JD Vance, the Vice President of moral convenience. When the chat leak hit, his reaction wasn’t outrage — it was deflection dressed as perspective. He brushed it off as “edgy, offensive jokes” made by “kids” and told critics to “grow up.” He compared the messages to something “far worse” by Democrats, placing the blame squarely on outrage culture rather than on the content itself. The irony, of course, is that while these “kids” are grown men in suits, Vance believes that actual eleven-year-old girls can be mothers. It was the perfect emblem of this new conservatism: purity for women, impunity for men; virtue on the podium, vice in the group chat.
But here’s the thing, the algorithm can’t hide the truth that leaks through their strained smiles and twitchy humour: they are miserable.
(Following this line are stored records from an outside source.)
| Formula | Symmetry | Case | Method | Remark | Result |
|---|---|---|---|---|---|
| Co2Pt2CuNi | Pmm2 | 1 + 1 superlattice | LDA (VWN) | - | magnetization M 0.8 Bohr magnetons per atom |
| orthorhombic ordered In0.5Al0.5P | Pmc21 | - | PBE+D3 | - | volume per atom 23 Å3/atom |
| InSe (indium monoselenide) | - | two-dimensional crystal, bilayer, one layer rotated by 180°, Se directly above Se | PET-MAD-S 1.6+D3(BJ) (machine-learned potential) | - | adhesion energy between the two layers 0.156 J m-2 |
| NaLiSe2 | P63/mmc | - | DFT (r2SCAN) | - | calculated bandgap energy 0.7 eV |
| orthorhombic Nb2Re | Fmmm | - | DFT (PBEsol) | - | electronic DOS in a window of about ±0.4 eV centered on the Fermi energy 0.622 states/eV per atom |
| CdHgS2 | Pmn21 | - | GLLB-SC | - | average electron effective mass 0.10 m_0 |
| NaBiTe2 | I41/amd | - | RPBE+D3 | doubtful: it includes the strain energy of another functional's geometry | heat of formation -0.5 eV per atom |
| ScGaAlBP4 | Pm | 1 + 1 superlattice | DFT (PBE) | - | heat of formation -0.4 eV per atom |
| tetragonal CoPtCu2 | P4mm | - | DFT (PBE) | - | electronic DOS in a window of about ±0.4 eV centered on the Fermi energy 0.804 states/eV per atom; spin polarisation of the electronic states near the Fermi level -51.21 %; largest local spin magnetic moment μ_spin 1.748 μB |
| CuAu-ordered Ga2PAs | P-4m2 | - | DFT (PBEsol) | - | density ρ 4.775 g/cm³; average nearest-neighbour interatomic distance 2.388 angstrom; cell length a 3.923 angstrom; unit cell dimension c 5.545 angstrom; average distance d_avg from Ga to the 4 nearest atoms 2.402 angstrom |
| MnFeCo2Pd2Ni2 | Pmmm | 2 + 2 superlattice | DFT (PBE) | - | magnetization M 1.4 Bohr magnetons per atom |
| rhombohedral ordered Ga0.5Al0.5As | R3m | - | GFN1-xTB (tight binding) | - | volume per atom 23 Å3/atom |
| In2PAs | P-4m2 | - | DFT (PBE) | doubtful: the gap is so narrow that the bands may be crossed or inverted | calculated bandgap energy 0.1 eV |
| ordered In0.5Ga0.5Te | - | two-dimensional crystal, bilayer, parallel stacking, Te above a hollow site | HSEsol | - | calculated bandgap energy 1.5 eV |
| orthorhombic ScNbSi2 | Pmn21 | - | PET-OMAD-S (machine-learned potential) | - | B_0 134 GPa |
| HfSnCl8 | P2 | 1 + 1 superlattice | DFT (r2SCAN) | - | average electron effective mass 2.80 m_0 |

They were never hugged enough and never heard, never loved without condition. Put one of these boys in a room full of genuine affection, and he would disintegrate. Because love demands vulnerability, and this new fascism trains you to fear it above all else.
They don’t crave power because they are strong. They crave it because they are emotionally starved.
And the ultimate tragedy, the silent punchline to their cruel joke, is that for a moment, in that feverish, shared hatred, they almost feel connected. It burns bright and fast, and in that false warmth, for a moment, hate almost feels like love.